M. M. Newell
BADIA A SETTIMO
But suddenly, on a crisp spring morning, a quick turn from a narrow street gives us a vision of the hills, olive-grey, brown, and purple—hills with the Apennine heights beyond. The spell is broken, our hearts burn for the "spring running," and, as in old Chaucer's day, "Then longen folk to go on pilgrimage." We have the old poet's authority that England's Spring came in April, but to us in Tuscany this year she appeared by the middle of January, and has never for a day turned her face, coming safely through the "ides of March," even to the end of April in almost continuous sunshine and ever-increasing bloom.

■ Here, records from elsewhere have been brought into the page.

Simulation summary

Calculations on Nb₃Pr₃Sr₂O₁₄ [#5] with Meep, on r²SCAN with the gap of HSE06 yield a wire grid polarizer contrast ratio at 193 nm of 46.3 dB and a wire grid polarizer transmission (193 nm) of 28 %.
With Meep, on r²SCAN with the gap of HSE06, we obtain for IrYH₆ [#216] a wire grid polarizer contrast ratio at 193 nm of 11.7 dB and a wire grid polarizer transmission (193 nm) of 2 %.
Calculations on SnGe7Te8 [R3m] with Meep, on r²SCAN+rVV10 with the gap of HSE06 yield a wire grid polarizer contrast ratio at 193 nm of 14.4 dB and a wire grid polarizer transmission (193 nm) of 30 %.
Calculations on AgFe2Se3 [Pnma] with Meep, on r²SCAN with the gap of HSE06 yield a wire grid polarizer contrast ratio at 193 nm of 35.3 dB and a wire grid polarizer transmission (193 nm) of 30 %.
Simulation summary

| Crystal | Symmetry | Case | Method | Remark | Result |
|---|---|---|---|---|---|
| amorphous InGaZnO4 (cooled at 270 K/ps) | - | In atom (bonded to 5 O; 3.22 Å from the defect) at an O vacancy holding one H (charge -1; as H on metal; the missing O was bonded to 2 In and 1 Ga; nearest metals Zn at 1.5 Å, In at 1.9 Å, Zn at 2.1 Å, Zn at 2.6 Å and Ga at 3.0 Å) | r2SCAN | such values missed their lab check, which had only other elements; a learned potential made the glass; metals trap two of the electrons, and in HSE06 such forms are almost never as stable as charge +1; includes a lasting rearrangement of the glass | ¹¹⁵In C_Q 174 MHz; EFG asymmetry parameter η 0.45 |
| gas-phase reaction e + TeF5 → TeF4 + F⁺ + 2e | - | - | B2GP-PLYP-D3(BJ)//ωB97X-D3(BJ) | not checked against measurements | thermochemical reaction threshold ΔE(0 K) 18.99 eV |
| cleavage of the Si–O bond in the Zr silicate model cluster Si(OH)3-OZr(OH)3 by aqueous HF | - | plus 3 explicit H2O, etchant conc. 1 M, proceeding associatively on a path other than the lowest found | PBE0-D3(BJ)/SMD//B3LYP-D4 | this method missed its lab check; the metal has fewer neighbors than in many solids, so may react far more easily than its film; the metal may hold too few waters; forms with a further bridge, which can be much lower, were left out | ΔG‡(25 °C, largest rise from reactants or any earlier minimum) 66.7 kJ/mol |
| alpha-quartz GeO2 | - | Al atom occupying a Ge lattice site, charge -1, atom: O with 1 Ge at 1.71 Å and 1 Al at 1.75 Å, 1.8 Å from the defect | r2SCAN | - | ground-state partial charge on oxygen from Bader analysis -1.40 e; O Bader charge variation ΔQ with respect to the perfect lattice -0.14 e |
| amorphous Al2O3 with 7.2 OH per 100 Å² of surface | - | reaction [C3H7O]* + MoO2Cl2 → Cl* + [C3H7O]MoO2Cl at a full inhibitor layer of isopropanol (bound by iPrOH + OH* → C3H7O* + H2O; 3.6 per nm²), less one molecule per cell,, at a gas pressure of 10 Pa, in a 1.11 nm² simulation cell | transition-state theory on HSE06-D3(BJ)//r2SCAN+rVV10 | not checked against measurements; an unconfirmed saddle; one patch of a glass that a learned potential made; the slab has a lower form; with estimated vibrations | Arrhenius activation energy referenced to the adsorbed state at 400 °C 0.96 eV; log10 k_fwd (k_fwd in s⁻¹, adsorbed reactant) at 400 °C 6.0; log kb (base 10, backward reaction, s⁻¹) at 400 °C 9.0; base-10 logarithm of the reactive sticking coefficient, 400 °C -2.1 |
| gas-phase formation of Ir(C2H5)(acac)I(CO)2 from Ir(acac)(CO)2 and CH3CH2I via oxidative addition | - | acac: acetylacetonate | transition-state theory with Eckart tunneling on ωB97M-V//ωB97X-D3(BJ) | this method missed its lab check on rates; may be far slower at low pressure; backside and radical paths weren't searched | log₁₀ of the second-order rate constant (cm³ molecule⁻¹ s⁻¹) in the infinite-pressure limit at 100 °C -39.3; log₁₀ of the second-order rate constant (cm³ molecule⁻¹ s⁻¹) in the infinite-pressure limit at 200 °C -34.2; log₁₀ of the second-order rate constant (cm³ molecule⁻¹ s⁻¹) in the infinite-pressure limit at 300 °C -30.8; log₁₀ of the second-order rate constant (cm³ molecule⁻¹ s⁻¹) in the infinite-pressure limit at 400 °C -28.4 |
| near-interface Si dangling bond backed by three O, SiO2 on Si0.5Ge0.5(001) strained to Si | - | 3.6 Å into the amorphous SiO2 from interface 2, total charge 0, reaction: Si• + HCl → Si-Cl + H | LC-ωPBE | one path at one site in one model; an end point may not be fully relaxed; not checked against measurements | energy of the reaction-path starting point relative to the neutral dangling bond and HCl at infinite separation 0.14 eV; transition-state energy, ETS, with the bare neutral dangling bond and HCl in the gas phase as the energy zero 0.80 eV; final-state energy on the reaction path, measured from the unreacted neutral dangling bond and isolated HCl -0.29 eV; reaction energy ΔEr with non-interacting reactants and non-interacting products -0.37 eV |
| pre-reaction complex of the gas-phase reaction SiCl(CH3)3 + Si(OOH)(OSiH3)3 → Si(CH3)3(OOSi(OSiH3)3) + HCl | - | singlet; second reactant: a molecular model of a hydroperoxide; surface modeled: silica | ωB97X-D3(BJ) | - | entropy difference ΔS vs. free reactants (298 K, 1 bar) -179.7 J/(mol K); q_Hirshfeld (first reactant fragment) 0.08 e |
| [SbF(OH)3]- in aqueous media | - | sawhorse structure, 2S + 1 = 1 | B3LYP-D4/C-PCM with no outer waters | - | max. harmonic vib. freq. 3770 1/cm |
| the gas-phase reaction PH2(NiPr2) → PH + HNiPr2 | - | - | CCSD(T)//PBE0-D3(BJ) | not checked against measurements; the products need a change of spin | ΔH‡ (298 K), one step 210.3 kJ/mol |
| the Σ9 (5 5 11)/(1 1 13)[1-10] asymmetric tilt grain boundary in fcc Rh | - | - | r2SCAN | not checked against measurements; may depend on the cell's size | W_sep (work of separation) 4.22 J/m^2 |
| H_i in a-In-Zn-O (In:Zn = 1:3) | - | structure 7, 153 atoms per cell, EF = EC, μ = ½E(H2) | HSE06 (relaxed in HSE06) | a learned potential made the glass; the activation energy is too high, to judge by measurements; the highest saddle's energy is only estimated | E_form,min + E_mig (long-range), charge +1 -0.02 eV |
| amorphous SiO2 with 4.1 OH per 100 Å² of surface | - | reaction [CHO2]* + HfCl4 → Cl* + [CHO2]HfCl3 at a full inhibitor layer of HCOOH (bound by HCOOH + OH* → CHO2* + H2O; 4.1 per nm²), less one molecule per cell,, lateral cell area: 1.45 nm² | HSE06-D3(BJ)//r2SCAN+rVV10 | not checked against measurements; one patch of a glass that a learned potential made; the slab has a lower form | E(adsorbed products) − E(separated reactants) -0.90 eV; overall energy change of reaction from isolated reactants to isolated products 0.20 eV |
| free-standing (010) slab of monoclinic (P21/c) Hf0.5Zr0.5O2 with 6 cation layers | - | hafnium planes alternating with zirconium planes, each surface having 1 oxygen atom(s) per 27 Å² cell replaced with 2 fluorine atoms apiece | r2SCAN+rVV10 | not checked against measurements; the k-mesh can miss a band edge | electron affinity Eea of the termination with the higher vacuum energy, using the bulk conduction band edge 4.01 eV; EA (bulk band edge, lower-vacuum-level surface) 3.74 eV |
| gas-phase reaction Hhfac → hfac + H | - | Hhfac: hexafluoroacetylacetone (enol), hfac: hexafluoroacetylacetonate | ωB97M-V//PBE0-D3(BJ) in PySCF | not checked against measurements | enthalpy of reaction at 298 K 415.1 kJ/mol |
| adsorbate-free Cu(111) | - | surface Cu atom (bonded to 9 Cu, and to N of the adsorbate; 0.2 Å above the adsorbate-free surface's top heavy atom) beside intact adsorbed MeNH2, adsorbed at a surface density of 1.14 × 10¹⁴ per cm² | RPBE ΔSCF on r2SCAN+rVV10 geometries | its lab check passed, but had no case like this | binding energy of the Cu 2p3/2 photoemission line (zero at the Fermi level, calibrated using one measured line) 932.52 eV; XPS chemical shift of Cu 2p3/2 from the substrate component -0.29 eV |
| (2×1)-reconstructed Si(100) surface with each dimer atom capped by a single H | - | band of the symmetric Hf-Cl stretch of Cl bonded to Hf (one mode per cell) at the reacting site after the step Si-H* + HfCl4 → Si-HfCl3* + HCl, lateral cell size 1.2 nm² | r2SCAN+rVV10 | the product may have lower forms | ν̃_harm 380 1/cm |
| atomic Cl adsorbed on Ni/Si-terminated NiSi(111) precovered with 3.5 Cl per nm² | - | simulation cell of 1.16 nm² in the surface plane | rev-vdW-DF2 | this method missed its lab check on clean surfaces | energy of adsorption (negative = exothermic) -3.32 eV; ΔΔE_ads vs. clean surface (positive = weaker binding) 0.51 eV |
| reaction CF3COF⁺(g) → CF3⁺(g) + FCO(g) | - | parent molecule: trifluoroacetyl fluoride | ωB97M-V//ωB97X-D3(BJ) | not checked against measurements | fragmentation energy at 0 K 0.62 eV |
| Cl-loss channel forming LaCl2(NH3)⁻ in DEA to gaseous LaCl3(NH3) | - | - | ωB97M-V//ωB97X-D3(BJ) | not checked against measurements | thermochemical reaction threshold ΔE(0 K) 4.79 eV |
| hexagonal La2O3 | - | O monovacancy, charge +1, spin 1/2, on the O site with 6 La at a mean 2.73 Å, about D3d symmetry, nucleus: La with 7 O at 2.35 to 2.75 Å, 3.82 Å from the atom with the most spin, mean of 6 alike | HSE06 | - | Voronoi atomic spin population ρ 0.001 electrons |
| D022 Al3Nb | - | tetragonal D0_22-ordered, space group I4/mmm (No. 139) | r2SCAN | not checked against measurements | λe-ph 0.0809; λtr (∥ a) 0.0772; λtr along the c axis 0.0923; logarithmic mean phonon energy, ω_log 31.9 meV |
| OH- and NH-terminated β-Si3N4(0001) (6.0 OH/nm², 6.0 NH/nm²) | - | reaction O-H* + SiMe2(NMe2)2 → O-SiMe2(NMe2)* + HNMe2 (SiMe2(NMe2)2 = bis(dimethylamino)dimethylsilane), at a gas pressure of 10 Pa, in a 1.50 nm² simulation cell | transition-state theory on rev-vdW-DF2//r2SCAN+rVV10 | this method missed its lab check on sticking probabilities; a lower path may exist; the slab has a lower form | log10 of the net rate per site in s⁻¹ at 150 °C, for this reaction in the absence of competing ones -3.2; log10 of the net rate per site in s⁻¹ at 250 °C, for this reaction in the absence of competing ones -3.1; log10 of the net rate per site in s⁻¹ at 350 °C, for this reaction in the absence of competing ones -3.1; log10 of the net rate per site in s⁻¹ at 450 °C, for this reaction in the absence of competing ones -3.0 |
| cubic Al | Fm-3m, cubic | migration of the B interstitial, in 1 bar B2H6 + 1 bar H2, dilute limit assumed, compound phases excluded | r2SCAN + harmonic transition-state theory | this method missed its lab check on diffusivities | log₁₀ of the permeability Φ (atoms m⁻¹ s⁻¹) at 100 °C -5.5; log₁₀ of the permeability Φ (atoms m⁻¹ s⁻¹) at 400 °C 9.6 |
| a-HfSiO4 | - | one Ar atom, single-cell bottleneck in a ring containing 2 hafnium, 6 silicon and 8 oxygen atoms, center-to-nearest-atom distance 1.48 Å in the pristine glass, closest approach 2.48 Å between Ar and O | r2SCAN+rVV10 | not checked against measurements; a learned potential made the glass; bonds of the glass change | percolation barrier for permeation through the glass, measured from the free gas 1.35 eV; diffusion activation energy ED (maximum along the most favourable pathway through the glass, measured from the most stable site) 1.67 eV; ZPVE contribution to the permeation energy barrier 0.03 eV |
| monoclinic HfO2 | P21/c | Ru on Hf's site, charge -1, spin 1/2, about C1 symmetry, nucleus: Hf with 7 O at 2.04 to 2.24 Å, 3.15 Å from the atom with the most spin | PBEsol on HSE06 geometries | hardly checked against measurements for such a metal; the isotropic part lacks core polarization | isotropic hyperfine coupling constant of ¹⁷⁷Hf 21.8 MHz; axial hyperfine constant b of hafnium-177 with A∥ = a + 2b 0.75 MHz |
| amorphous In-Zn oxide (In:Zn = 2:1) | - | In atom (neighbours O at 2.07, 2.07, 2.20, 2.23, 2.35 and 2.38 Å; nearest metal Zn at 3.21 Å; 2.74 Å from the defect) at interstitial H (charge +1; as a hydroxyl; nearest metals In at 2.6 Å, Zn at 2.6 Å, In at 2.7 Å, In at 3.1 Å and In at 3.2 Å) | LAK ΔSCF on r2SCAN geometries | not checked against measurements; a learned potential made the glass; includes a lasting rearrangement of the glass; without the cell's charged background, about 0.2 eV higher per unit of positive charge | core-electron binding energy shift ΔCEBE of In 3d from the In mean in the defect-free film -0.04 eV |
| bare monoclinic ZrO2(-111) | - | etch step *ZrCl + *O + HCl(g) → *ZrCl-Cl + *O-H (HCl splitting its H-Cl bond; once the site has reacted with 1 HCl), 1.33 nm² cell | ωB97M-V//r2SCAN+rVV10 | not checked against measurements | energy of reaction, separated reactants to product -0.87 eV |
| clean anatase TiO2(101) surface | - | ordered monolayer of the thiol C10H5F17S (R-SH → RS* + H*, R = 1H,1H,2H,2H-perfluorodecyl, H* on a surface anion), molecular coverage 2.58 nm⁻², 1 per periodic cell | optB88-vdW on rev-vdW-DF2 geometries | not checked against measurements; protons moved, so the layer isn't quite the equation's product | ΔE_rxn per molecule (vs uncoated surface + gas, negative if favourable) -2.07 eV |
| Ruddlesden-Popper Sr4Hf3O10 | - | stress-free, space group P21/c, the ideal Ruddlesden-Popper cell's axes a ≤ b, single domain at 0 K and fixed strain | LDA | not checked against measurements; the Ruddlesden-Popper cell can't hold tilts that may lower it | differential permittivity along b averaged over fields from −1 to +1 MV/cm 27.1; ΔPb from 0 to 1 MV/cm (E ∥ b) 2.31 μC/cm²; energy storage density at 1 MV/cm along b 1.16 J/cm³ |
| bare Ru(0001) | - | reaction [C4H9S]* + MoO2Cl2 → Cl* + [C4H9S]MoO2Cl* at a full inhibitor layer of butanethiol (bound by BuSH → C4H9S* + ½ H2; 5.7 per nm²), 1.57 nm² cell, gas at 10 Pa | transition-state theory on optB88-vdW//r2SCAN+rVV10 | not checked against measurements; from a constrained structure, not a true saddle; the top may be a constrained point on the way into the layer; with estimated vibrations | log10 k_fwd (k_fwd in s⁻¹, adsorbed reactant) at 400 °C -8.2 |
| gas-phase reaction Al(N(CH3)2)2Cl → AlH(N(CH3)2)Cl + CH3NCH2 | - | - | ωB97M(2)//PBE0-D3(BJ) | not checked against measurements | enthalpy of reaction at 298 K 165.1 kJ/mol |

Blackthorn, almond, and fruit trees, daisies and daffodils, violets and roses, rival each other in bewildering loveliness wherever the eye may turn; out of city gates the paths lie luringly open to hillsides clad with ilex and magnolia, to hidden valleys, and the snow-clad Apennines beyond Vallombrosa.
M. M. Newell
STRAW PLAITERS IN THE MUGNONE
We yearn for unbroken space with no dome but the blue above, no tower but the stately cypress; our resolution is quickly taken to climb out of Val d'Arno, and slip over yonder delectable heights into the Mugello. Diligence and tram are too slow for our patience; therefore, at the easy hour of nine, on a clear, sunny morning, we leave the city by the Florence and Faenza railway, run through the pretty valley of the Mugnone, pass the stone-quarries close under the northern flank of steep Fiesole, discover a world of beauty unknown to us before, dash in and out of tunnels, catching flying glimpses of a broken countryside, grey-walled towns, and bosky slopes; thus pushing northward for half a dozen miles, where the line loops back toward the south, and gives us once more, and from a greater height, the charming view of Fiesole's northern slope. Now the railroad rises rapidly by well-built viaducts, galleries, and tunnels to Vaglia, only nine miles from Florence, as the crow flies, then passes swiftly over the ridge which separates the valleys of the Arno and Mugnone from the Mugello region.